$\def\R#1{{\mathbb R}^{#1}}\def\o{{\large\tt1}}\def\D{{\cal D}}\def\k{\otimes} \def\h{\odot}\def\bR#1{\big(#1\big)}\def\BR#1{\Big(#1\Big)}\def\LR#1{\left(#1\right)}\def\op#1{\operatorname{#1}}\def\vc#1{\op{vec}\LR{#1}}\def\Diag#1{\op{Diag}\LR{#1}}\def\qiq{\quad\implies\quad} \def\mt{\mapsto}\def\p{\partial} \def\grad#1#2{\frac{\p #1}{\p #2}}\def\c#1{\color{red}{#1}}\def\CLR#1{\c{\LR{#1}}}$First let's clean up some variable names by stripping off unnecessary decorations$$\eqalign{\LR{\Delta t,V^T,K^{n+1},K^n} \;\mt\; \LR{h,A,X,Y} \\}$$Let's also use standard notation for elementwise products and powers$$\eqalign{X^{\h 3} = X\h X\h X \\}$$And introduce the all-ones matrix $\o\in\R{m\times n}$and identity matrix $I_m\in\R{m\times m}$
Rewrite the function and calculate its differential$$\eqalign{F &= X - Y - hI_m\BR{\LR{XA}^{\h 3} - XA}A^T \\dF &= dX - hI_m\BR{\LR{3\LR{XA}^{\h 2} - \o}\odot\bR{dX\,A}}A^T \\}$$To avoid introducing tensors, vectorize the equationand calculate the Jacobian$$\eqalign{df &= \vc{dF} \\&= dx-h\LR{A\k I_m}\,\vc{\LR{3\LR{XA}^{\h 2}-\o}\odot\bR{dX\,A}} \\&= dx-h\LR{A\k I_m}\,\c{\Diag{\vc{3\LR{XA}^{\h 2}-\o}}}\,\vc{dX\,A} \\&= dx - h\LR{A\k I_m}\,\c{\D}\,\LR{A^T\k I_m}dx \\J\doteq\grad fx&= I_{mr} - h\LR{A\k I_m}\,\c{\D}\,\LR{A^T\k I_m} \;\in\; \R{mr\times mr}}$$NB: The Jacobian is a symmetric matrix.

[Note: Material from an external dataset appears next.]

Simulation summary

non-crystalline InGaZnO₄ formed by cooling at 270 kelvin per picosecond, In atom (bonded to 6 O; 3.64 Å from the defect) at an O vacancy holding one H (charge +1; as H on metal; the missing O was bonded to 1 In and 2 Zn; nearest metals Zn at 1.8 Å, In at 2.2 Å, Zn at 2.3 Å, In at 2.8 Å and Ga at 3.1 Å) by r²SCAN (remark: such values missed their lab check, which had only other elements; a learned potential made the glass; includes a lasting rearrangement of the glass; the sign means little, as η is near 1) -> ¹¹⁵In C_Q -172 MHz, η (EFG) 0.96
Q: What does HSE06 hybrid DFT give for Mg3TaAu4 [P4/mmm] (using the Mg3HfAu4 cell parameters)?
A: The elastic constant C33 is 117.2 GPa, the elastic constant C44 is 60.11 GPa, the ν (Hill average) is 0.323, the isotropic aggregate V_P is 3.321 km s⁻¹, the transverse sound velocity v_t of the polycrystalline aggregate is 1.698 km s⁻¹ and the elastic-constant Debye temperature T_D is 215.2 K.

Newton's method requires calculating $J^{-1}\,$ at every step, which is a standard operation for a matrix, but what does that mean for a fourth-order tensor?
IOW, you could calculate an expression for $\large\grad FX,\,$but what would you do with it?